Add ngram columns
Arguments
- df
A tidy data frame, potentially containing a column called "word"
- n
A range defining the extent of an ngram—for instance, from word 1 to word 3. Alternatively, a single number will signal the number of words to include in each ngram.
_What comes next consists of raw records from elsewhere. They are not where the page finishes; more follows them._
Estimates, from a fitted model

Columns: ML-estimated band gap E_g [electron-volts]; ML-estimated formation enthalpy [eV/atom]
Sr2IrSe4 is 0.66 -1.3
Li1.94In0.306As1.224Ag0.53 is 0.89 -0.58
CsGaI4 is 3.04 -1.0
CaGaInTe4 is 1.11 -0.80
monoclinic KCa2Ta3O10 (P2_1/m) is 3.94 -3.1
Cu0.0425Sn0.0075As1.9Te2.9 is 0.67 -0.05
TiO0.63Se1.37 is 0.32 -1.8
Rb6BiTe4Cl is 1.61 -1.2
Cs2PtO2 is 1.74 -1.2
CsTl2AgS4 is 1.57 -0.48
Sr5In2Bi6 is 0.07 -0.77
Li2CdZrS3.92Se0.08 is 2.63 -1.4
Ba3Ca0.06Ta2Sr0.94O9 is 4.33 -3.3
Cu0.75Be0.25BiSeO is 0.83 -0.8
LiErS2 is 3.59 -2.1
ZnAlO4 is 5.16 -2.0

Default value of
1:2
will produce bigrams.- feature
The feature to use when constructing ngrams
- keep
Whether to keep the original feature column
- collapse
Whether to join the ngram parts into a single column called "ngram"
- by
A grouping column identifying a document, such as
doc_id
.
See also
Other n-gram helpers:
combine_ngrams()
,
plot_bigrams()
,
separate_ngrams()
Examples
if (FALSE) { # \dontrun{
my_corpus <- load_texts()
my_bigrams <- my_corpus |>
add_ngrams(3)
} # }
dubliners <- get_gutenberg_corpus(2814) |>
load_texts() |>
identify_by(part) |>
standardize_titles()
dubliners |>
add_ngrams(2) |>
head()
#> # A tibble: 6 × 6
#> doc_id title author part word_1 word_2
#> <fct> <chr> <chr> <chr> <chr> <chr>
#> 1 The Sisters Dubliners Joyce, James THE SISTERS there was
#> 2 The Sisters Dubliners Joyce, James THE SISTERS was no
#> 3 The Sisters Dubliners Joyce, James THE SISTERS no hope
#> 4 The Sisters Dubliners Joyce, James THE SISTERS hope for
#> 5 The Sisters Dubliners Joyce, James THE SISTERS for him
#> 6 The Sisters Dubliners Joyce, James THE SISTERS him this